In the context of point estimation, the decision rule is called a
statistical estimator (also termed statistic or estimator) of \(\theta\), usually designed as \(\widehat{\theta}\), is any function of the
data (sample of the random variable) \(\widehat{\theta}=d(x)\).

We might want to estimate some parameter of \(f\) or some feature such as \(\mu\).

### Nuisance parameter

Parameters that we do not want to estimate.

## Sampling distribution of a statistic \(\widehat{\theta}\)

The distribution of \(\widehat{\theta}\) is called the sampling
distribution.

## Bias of \(\widehat{\theta}\)

\[bias(\widehat{\theta}) =
E[\widehat{\theta}] - \theta\]

## Standard error \(se\) of \(\widehat{\theta}\)
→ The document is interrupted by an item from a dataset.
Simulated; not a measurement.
{"molecule": "CuH(hfac)", "what": "How (hexafluoroacetylacetonato)hydridocopper ionises, takes up an electron and breaks into ions, in the gas", "formula": "C5H2CuF6O2", "ligands": {"hfac": "hexafluoroacetylacetonato"}, "about": "Each species is calculated as one molecule in vacuum, in its lowest form found. Molecules are chosen to fill series, and some have never been made.", "series": ["The ions of Cu(hfac)X, in the gas", "The ions of CuHX, in the gas", "The ions of CuH₂₋ₙ(hfac)ₙ, in the gas", "Ions by the loss of X from Cu(hfac)X, in the gas", "Ions by the loss of H from CuHX, in the gas", "Ions by the loss of hfac from Cu(hfac)X, in the gas", "Ions by the loss of X from CuHX, in the gas"], "method": {"program": "PySCF 2.15.1, with density fitting. Our own code converges most of its orbitals, by direct minimisation, moves the atoms, and does some of its sums in a faster order.", "structures": "Relaxed in ωB97X-D3(BJ) and def2-TZVP (def2-SVP on C and H past 12 atoms), with core potentials beyond Kr, and with diffuse s and p functions for an anion. Differences of its forces gave the harmonic vibrations.", "search": "A neutral's shapes, conformers and spins were searched with the learned potential OrbMol-v2, and then with DFT. Each ion was relaxed in its likely spins, first in def2-SVP, from the neutral's structure, from forms that the potential proposed and, with up to 8 atoms, from stretched and bent ones. It's the lowest form that any start reached, even if its bonds changed. Other isomers weren't searched for, and may lie lower.", "energies": "Differences of single points on those structures, with all electrons and scalar relativity (X2C), in x2c-TZVPPall with diffuse s, p and d functions (on H, x2c-TZVPall with a diffuse s). Each electronic state is the lowest found in ωB97X-D3(BJ), and the other methods start from it. Open shells are unrestricted, and so is a singlet where that was found to lower it. The main method is ωB97M-V, whose VV10 term is added after convergence, and B2GP-PLYP is a double hybrid. Each species has the spin that is lowest in ωB97M-V, unless all three other functionals put another lower. PBE0, and r²SCAN more so, tend to spread a hole or an extra electron too widely, which makes such ions too stable. An anion counts only if it holds its electron, in ωB97M-V and at its own structure, since the energy of one that doesn't depends on the basis.", "shared_terms": "Every method's value includes the same spin–orbit shift, from two-component X2C with Boettger's screening, in a split-valence basis, with 30% exact and 70% non-collinear Slater exchange, whose spin part is scaled where a transition metal's spin would otherwise change. In tests that scaling itself lowered a state by up to 0.14 eV (2% of an ionisation energy), and which states had it isn't recorded. The shift can also miss much of a degenerate level's lowering, which matters most in small radicals of heavy metals. Adiabatic values and thresholds are for 0 K, with the same unscaled zero-point energies. Vertical ones have none. An affinity is positive where the anion lies below the neutral.", "neutrals_whose_search_was_refined_in_PBE0-D3(BJ)_in_dft": ["CuH(hfac)", "Cu(hfac)", "CuH", "hfac"]}, "checks_against_measurements": ["On 24 measured vertical ionisation energies of transition metals' compounds (d⁰ and d¹⁰ halides and oxides, metallocenes and two carbonyls), ωB97M-V is off by a mean of 0.22 eV (2.3%), which passes the limit of 5% that was set beforehand, as do its trends. It had no case like this one, so this counts as unchecked.", "On 23 measured adiabatic ionisation energies of transition metals' compounds (small oxides, carbonyls, Cp compounds and three monofluorides), ωB97M-V is off by a mean of 0.22 eV (2.9%), which passes the limit of 5% that was set beforehand, as do its trends. It had no case like this one, so this counts as unchecked.", "On 35 measured adiabatic electron affinities of transition metals' compounds (mostly oxides and carbonyls, with only two halides), ωB97M-V is off by a mean of 0.21 eV (9.9%), which passes the limit of 12% that was set beforehand, as do its trends. That is provisional, since 1 more, among the largest, hadn't ended. Its mean signed error is -5.6%, and its largest is 0.82 eV. Its differences between related molecules are 34% off, and 68 of the 69 that are clearly not zero have the right sign. The other methods' mean errors are PBE0-D3(BJ) 9.5% on 35, r²SCAN-D4 10.9% on 35, B2GP-PLYP-D3(BJ) 18.6% on 35, CCSD(T) 4.9% on 30.", "On 14 measured vertical detachment energies (two thirds of them of metal halides' closed-shell anions), ωB97M-V is off by a mean of 0.13 eV (2.7%), but that is too few to judge. It gave no value for 1 more. Its mean signed error is -2.0%, and its largest is 0.22 eV. Its differences between related molecules are 17% off, and 5 of the 5 that are clearly not zero have the right sign. The other methods' mean errors are PBE0-D3(BJ) 11.1% on 14, r²SCAN-D4 15.0% on 14, B2GP-PLYP-D3(BJ) 5.4% on 14, CCSD(T) 1.2% on 14.", "On 16 measured thresholds of dissociative ionisation (of halomethanes, three hydrides and three carbonyls), ωB97M-V is off by a mean of 0.25 eV (2.1%), which passes the limit of 3% that was set beforehand, as do its trends. It had no case like this one, so this counts as unchecked.", "Vertical affinities and the other thresholds have no check of their own."], "check_of_the_search": "120 of these molecules, of up to 25 atoms, were drawn at random and calculated again from other starts, with twice the search. Of 63 main-group ones, 59 kept their ionisation energies and adiabatic affinity within 0.05 eV (about 0.5% of an ionisation energy), and in 1 a value changed by over 0.2 eV or only one search found the ion. Of 57 with a transition metal, 54 kept their ionisation energies and adiabatic affinity within 0.05 eV (about 0.5% of an ionisation energy), and in none a value changed by over 0.2 eV or only one search found the ion.", "check_in_a_second_code": "Psi4 1.11 repeated ωB97M-V's single points for 56 small molecules drawn at random, from its own first guess and with no search for the electronic state. Of 99 adiabatic ionisation energies and affinities, 88 agree within 0.02 eV (about 0.2% of an ionisation energy, or 1% of an affinity), and 9 differ by over 0.1 eV. In 8 of those Psi4's total energies are the higher, as they would be if it stopped in a higher state. The median difference is 0.3 meV. ", "doubts": ["Some of these results are doubtful; see the notes after them."], "ionisation": {"vertical_ionisation_energy": {"eV": {"ωB97M-V": 10.05, "PBE0-D3(BJ)": 10.04, "r²SCAN-D4": 9.9, "B2GP-PLYP-D3(BJ)": 10.26}, "agreement": "They agree on its sign, and span 0.36 eV (4% of ωB97M-V's).", "of_which_eV": {"spin–orbit": 0.0}}, "adiabatic_ionisation_energy": {"the_ion_is": "rearranged", "eV": {"ωB97M-V": 7.16, "PBE0-D3(BJ)": 7.33, "r²SCAN-D4": 7.85, "B2GP-PLYP-D3(BJ)": 6.65}, "agreement": "They agree on its sign, and span 1.20 eV (17% of ωB97M-V's).", "of_which_eV": {"zero-point": 0.13, "spin–orbit": 0.01}}, "the_ion's_relaxation_from_the_neutral's_structure_in_ωB97M-V_eV": -3.02, "the_orbital_that_is_emptied_in_ωB97M-V": {"percent_on": {"C 2p": 54, "O 2p": 40}, "rms_radius_Å": 1.7, "without_that_electron_it_is_a": "triplet"}, "notes": ["CuH(hfac)⁺ has 1 stretched or broken Cu–H bond (2.84 Å) and 1 new O–H contact at a bonding distance (0.97 Å).", "A spectrum is unlikely to show the adiabatic value, since that form is so unlike the neutral, and a barrier may lie between them.", "In the search's def2-SVP, the lowest form with the neutral's bonds is a triplet 3.0 eV higher, which may not be a minimum."]}, "attachment": {"vertical_electron_affinity": {"eV": {"ωB97M-V": 2.39, "PBE0-D3(BJ)": 2.32, "r²SCAN-D4": 2.46, "B2GP-PLYP-D3(BJ)": 3.14}, "agreement": "They agree on its sign, and span 0.82 eV (34% of ωB97M-V's).", "of_which_eV": {"spin–orbit": 0.0}}, "adiabatic_electron_affinity": {"eV": {"ωB97M-V": 2.91, "PBE0-D3(BJ)": 2.77, "r²SCAN-D4": 2.74, "B2GP-PLYP-D3(BJ)": 3.54}, "agreement": "They agree on its sign, and span 0.80 eV (27% of ωB97M-V's).", "of_which_eV": {"zero-point": 0.08, "spin–orbit": 0.0}}, "anion's_vertical_detachment_energy": {"eV": {"ωB97M-V": 3.54, "PBE0-D3(BJ)": 3.44, "r²SCAN-D4": 3.44, "B2GP-PLYP-D3(BJ)": 4.23}, "agreement": "They agree on its sign, and span 0.79 eV (22% of ωB97M-V's).", "of_which_eV": {"spin–orbit": -0.01}}, "the_ion's_relaxation_from_the_neutral's_structure_in_ωB97M-V_eV": -0.44, "the_extra_electron's_orbital_in_the_relaxed_anion_in_ωB97M-V": {"percent_on": {"Cu 3d": 56, "Cu 4s": 24, "H 1s": 13, "O 2p": 4}, "rms_radius_Å": 1.4, "without_that_electron_it_is_a": "doublet"}}, "breaking": {"a_threshold_is": "The least energy that an electron has to bring, for two parts at rest in their lowest forms. An ion can appear later than that, since no barrier or rate of breaking is calculated, and attachment happens only at the molecule's resonances, which aren't calculated either. A negative threshold means that the step gives out energy. To break a bond into neutrals or an ion pair, an electron usually has to excite the molecule first, which can take several eV more than the energy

\[se(\widehat{\theta})=\sqrt{V(\widehat{\theta})}\]
Often \(se\) is difficult to calculate
as the variance depends on the unknown distribution \(F\). A typical solution is to aproximate
\(F\) with the empirical distribution
\(\widehat{F}\) and use bootstrap.

## Consistency

\(\widehat{\theta}_n\) is consistent
if it converges in probability to \(\theta\).

## Asymptotic normality

\(\widehat{\theta}_n\) is
asymptotically normal if \(\frac{\widehat{\theta}_n - \theta}{se}\)
converges in distribution to \(N(0,1)\).

## Loss and risk functions

### Squared error

\(L(\theta,\widehat{\theta})=(\theta -
\widehat{\theta})^2\)

The risk function is called MSE.

\(MSE =
R(\theta,\widehat{\theta})=E[L(\theta,\widehat{\theta})]= \int (\theta -
\widehat{\theta})^2 f(x;\theta) \, dx\)

#### Examples

##### Example 1

\(X \sim N(\mu,1)\)

\(\widehat{\mu}_1 = 4\)

\(MSE_1 = bias(\widehat{\mu}_1)^2 +
var(\widehat{\mu}_1)= \left( E[\widehat{\mu}_1] - \mu \right)^2+
var(\widehat{\mu}_1) = \left(4-\mu \right)^2 + 0 = \left(4-\mu
\right)^2\)

\(\widehat{\mu}_2 = X\)

\(MSE_2 = bias(\widehat{\mu}_2)^2 +
var(\widehat{\mu}_2)= \left( E[\widehat{\mu}_2] - \mu \right)^2+
var(\widehat{\mu}_2) = \left(E[X]-\mu \right)^2 + var(X) = \left(\mu-\mu
\right)^2 + 1 = 1\)

If the parameter happens to be close to 4 the risk for the first
estimator is better than for the second. Otherwise, the second si
better.

### Absolute error

\(L(\theta,\widehat{\theta})=|\theta -
\widehat{\theta}|\)

### Kullback-Leibler

\(L(\theta,\widehat{\theta})=\int \log
\left( \frac{f(x;\theta)}{f(x;\widehat{\theta})} \right) f(x;\theta)
dx\)